* [YOUR ASSIGNMENT]: Write out each line of the entries exactly, starting at the first and finishing with the line that contains "energy 2.14 eV".

[Stored items]
****
Calculated properties

NiRh$_{2}$ [P$\bar{3}$m1] by DFT-PBEsol -> heat of formation 0.06 eV atom⁻¹
Y$_{8}$C$_{3}$NS$_{4}$ [R$\bar{3}$m], $\mathrm{V_{C}}^{0}$, relative to the pure elements, supercell of 32 atoms by DFT-r2SCAN -> formation energy 2.14 eV
In$_{5}$GeSe$_{2}$S$_{2}$ [C2/m] by DFT-r2SCAN -> mass per unit volume 6.157 g/cm3, average distance from each atom to its closest neighbor 2.787 angstrom, lattice parameter a 12.80 angstrom, cell parameter along the b axis 5.696 angstrom, c 9.069 angstrom, β angle of the conventional unit cell 134.9 deg
ordered Zr$_{2}$Ga$_{0.5}$Al$_{0.5}$ [P4/mcc] by HSEsol -> density of electronic states g(E) within roughly 0.4 eV on either side of the Fermi level 0.816 states/eV per atom
ZnAg$_{2}$SiO$_{4}$ [Pc], $\mathrm{Ru_{Ag}}$ (site 2 of 2), dopant: Ru, 25% by DFT-r2SCAN -> lattice parameter a 5.370 angstrom, cell parameter along the b axis 5.870 angstrom, c 7.999 angstrom, average distance from the dopant site to its 4 nearest neighbors 2.201 angstrom, ΔV/V (per-atom volumes) -2.252 %
W$_{3}$Nb(110) slab [Fm$\bar{3}$m], t$_{film}$ = 9.0 Å by WC -> workfunction 4.41 eV
Ge3Si2C [P3m1], neutral Ge-on-C antisite, 54-atom cell, from the pure elements by r2SCAN+rVV10 -> formation energy -2.24 eV
Na4LiI5 [Immm], (100) surface, 8.9 Å film by optB88-vdW -> E$_{vac}$ − E$_{VBM}$ 5.57 eV
W$_{4}$TaS$_{9}$Te [R3m], $\mathrm{F_{i}}^{0}$, calculated in a cell of 45 atoms by r2SCAN+rVV10 (remark: doubtful: the cells may differ in a second way, such as a distortion that only some of them made, so their differences needn't come from the stated change) -> maximum change in position of a host atom 1.807 angstrom
ruthenium diboride [Pmmn], $\mathrm{Mo_{Ru}}$, sublattice concentration 1/8 by TM (remark: doubtful: the average over energy may be far from the value at the Fermi level itself, and can even change the other way) -> density of electronic states g(E) within roughly 0.4 eV on either side of the Fermi level 0.204 states/eV per atom
TiSi3O8 [P3m1] by SevenNet-l3i5+D3(BJ) (machine-learned potential) -> heat of formation -2.79 eV atom⁻¹
Pb$_{6}$STe$_{2}$Se$_{3}$ [C2/m] by GFN1-xTB (tight binding) -> highest phonon frequency at q = 0 for the cell used in the calculation 243.8 cm⁻¹, enthalpy of mixing ΔH$_{mix}$ from the C2/m end members Pb$_{6}$STe$_{5}$ and Pb$_{6}$SSe$_{5}$ -7.661 meV atom⁻¹
yttrium orthovanadate [I4$_{1}$/amd], $\mathrm{Pt_{Y}}$, sublattice concentration 1/6 by DFT (LDA) (remark: doubtful) -> calculated largest gap near E$_{F}$ 1.873 eV [lab value: undoped YVO4 (I41/amd): optical gap 3.7 eV (powder, 295 K, inflection point of the photoluminescence excitation edge)]
Fe2Ni12AlGa [I4/mmm] by DFT (LDA) -> density of electronic states g(E) within roughly 0.4 eV on either side of the Fermi level 0.861 states/eV per atom, spin polarisation near the Fermi level -29.04 %, largest single-site spin moment (m$_{max}$) 2.726 μB
SnPbS$_{2}$ [P2$_{1}$/c], $\mathrm{In_{Pb}}$, sublattice concentration 1/8 by SevenNet-l3i5 (machine-learned potential) (remark: doubtful: it includes the strain energy of another functional's geometry) -> substitution energy E$_{sub}$ 0.43 eV
Ga$_{4}$Pd$_{3}$IrCa$_{2}$ [P$\bar{4}$m2], $\mathrm{Ir_{i}}^{0}$, calculated in a cell of 30 atoms by HSEsol -> density of electronic states g(E) within roughly 0.4 eV on either side of the Fermi level 0.318 states/eV per atom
****
* [EXERCISE RESULT]:
Calculated properties

NiRh$_{2}$ [P$\bar{3}$m1] by DFT-PBEsol -> heat of formation 0.06 eV atom⁻¹
Y$_{8}$C$_{3}$NS$_{4}$ [R$\bar{3}$m], $\mathrm{V_{C}}^{0}$, relative to the pure elements, supercell of 32 atoms by DFT-r2SCAN -> formation energy 2.14 eV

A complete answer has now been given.